Losing my best gay friend, I’ll call him Max, has been difficult because I trusted him enough to tell him about my status. It seemed after I revealed that information he grew closer and of course, it led to sex. I shouldn’t have allowed it to go there, we’d slept together many times before and I’d kept my distance. The relationship progressed to this level over a few weeks of flirting and a couple of outing with friends where we found comfort in the crowd with each other and came to a head when we spent the night together and I held him in my arms the entire night as we slept. Max woke up the next morning and said to me “You make me feel wanted; I’ve never felt like this before.” I smiled and kissed him on the back of his neck and continued to hold him as I fell back asleep. There have only been a few occasions where I’ve actually been able to hold someone all night. I typically become overheated, start sweating and we all know once the sweating starts it never stops or the other person says I generate too much heat and ends up on the couch or the other side of the bed. We laid around all day and he spent the next night with me as well. Again, I held him in my arms all night. He just felt so right and he acknowledged that.
So the catch here is that while he was acknowledging how great it was to be with me he was going on and on about his ex boyfriend who refused to respond to any of his messages. I guess I needed to give someone love so badly that I ignored that and just did my best to treat him as if I wanted someone to treat me. Well, that has all blown up in my face.
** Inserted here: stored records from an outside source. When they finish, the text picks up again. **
Calculated properties

With vdW-DF-C09, we obtain for ordered In0.8Al0.1Ga0.1As (#8) (remark: doubtful: it includes the strain energy of another functional's geometry) a formation energy of -0.22 eV per atom.
Calculations on Sr4IrS6 (#167) with r²SCAN yield a formation energy of -1.79 eV per atom.
Calculations on Ca2Pd3Sb2 (#12) with r²SCAN+SOC (remark: doubtful: it includes the strain energy of another functional's geometry) yield a formation energy of -0.82 eV per atom.
With optB88-vdW, we obtain for Ga7Te10 (#155) (remark: doubtful: it includes the strain energy of another functional's geometry) a formation energy of -0.30 eV per atom. When it is measured, the formation enthalpy is -958 kJ/mol (relying on a tabulated enthalpy of Ga₂Te₃, at 298 K, by the electromotive force method).
With r²SCAN, we obtain for PdGa3 (#63) a formation energy of -0.32 eV per atom.
With PET-OMat-S (machine-learned potential), we obtain for Ca5Zn4Ge (P4/mmm) a formation energy of -0.30 eV per atom.
Calculations on RhPt (R-3m) with PET-MAD-S 1.6 (machine-learned potential) yield a formation energy of -0.04 eV per atom.
Calculations on WPt3 (#59) with GGA-PBEsol yield a formation energy of -0.31 eV per atom.
Calculations on Sc5Ag4In (P4/mmm) with HSE (remark: doubtful: it includes the strain energy of another functional's geometry) yield a formation energy of -0.34 eV per atom.
Calculations on Li2SnO3 (#36) with MACE-MPA-0+D3(BJ) (machine-learned potential) yield a formation energy of -1.99 eV per atom.
Calculations on ordered Hf0.5Ti0.5NbCoSi2 (#8) with HSE yield a formation energy of -0.71 eV per atom.
Calculations on Zr4Ta2NiGe2 (#38) with OFR2 (remark: doubtful: it includes the strain energy of another functional's geometry) yield a formation energy of -0.42 eV per atom.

Simulation summary

Q: What does DFT-r2SCAN give for a (112̄0)-oriented surface of hexagonal V₄SnC₂Se [P6̄m2, No. 187] (4.6 Å thick film)?
A: The vacuum work function is 4.3 eV.

Q: What does DFT-r2SCAN give for the (110) surface of Zr2Ni2In [Cmmm] (3.8 Å film)?
A: The vacuum work function is 3.6 eV.

Task: estimate the optB86b-vdW result for a (100)-oriented surface of tetragonal LaPtAuSi₂ [P4/nmm, No. 129] (12.9 Å thick film).
Answer: vacuum work function 4.3 eV

Q: What does DFT-HSE06 give for a (11-20) film of Sc2AsSe (about 10 Å thick ({110} on the underlying cubic axes), with Lu for the outermost Sc)?
A: The vacuum work function is 2.9 eV.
Computed values

hexagonal NiCa₆Sb₂(101̄0) (space group P6̄2m), 14.2 Å slab by DFT-HSE06 => workfunction 2.8 eV
monoclinic Y₃Te₂S₂(001) (space group C2/m), 21.5 Å slab by DFT-HSE06 => density of states N(E) averaged over approximately E_F ± 0.2 eV 0.236 states/eV per atom
Ta3Nb3Co4Cu2 (space group I4/mmm) by DFT-PBEsol => mean atomic volume 14 Å^3/atom
monoclinic Sn₂Au₄SrBa₃ (space group C2) by DFT-PBEsol => density of states N(E) averaged over approximately E_F ± 0.4 eV 0.422 states/eV per atom, energy of mixing ΔE_mix (reference states: Ba₂Au₂Sn and Sr₂Au₂Sn, both in space group Immm) 5.397 meV atom⁻¹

The last week has left me with many questions and quite disgusted at men in general. I don’t understand how a man can be so intimate yet so disconnected. I’m sure there was a time in my life where I’ve been Max, but I’m growing tired of being where I am. A similar situation happened with a guy I was dating before I moved to this base which makes me wonder if it’s me, if I’m such a romantic that I can’t see the situation for what it really is. I don’t doubt that one bit but how do you find that special someone with boundaries, limitations, and caution?
Anyway, enough on the love I lost that I never had. I was writing because until about an hour ago, I felt like crap but one phone call turned my frown into a smile. While I was dropping my work friend off at the ferry I ran into a guy I dated over a year ago that left to go back home and has now returned. When I saw him Saturday I spoke and we hugged, he and I had a brief conversation welcoming him back and catching up. I didn’t think anything of it, until I arrived at work this morning and saw that he’d called on Sunday and he called again this morning. I was at my desk this time and he said he just wanted to say hi and see if I would be home this evening because he wanted to come by. That probably means one of two things, he wants to talk or he wants sex. I think it’s the second. He would be a great distraction from all that’s going on but it wouldn’t be fair to him because I’m going to him to cover wounds that need time to heal rather than be masked by a new relationship. Again, I have to ask the question, how do you find that special someone with boundaries, limitations, and caution?
That’s it for now so I’ll leave you with my wisdom for the day, which is to experience your emotions, realize and make peace with yesterday because tomorrow is a new day and you want to be open and ready for whatever comes your way.
Personally, I think it's a good thing you're going through these experiences.
Might sound weird but the way I see it is that the experiences only goes to show you are willing to try at finding that special someone. You're not closing yourself up and not allowing anyone to get close to you. Sure you might get hurt along the way but, as you found out, suddenly, someone unexpected comes along to lift your spirits and not only are you keeping an open mind, you're keeping an open heart….ready for whatever comes your way!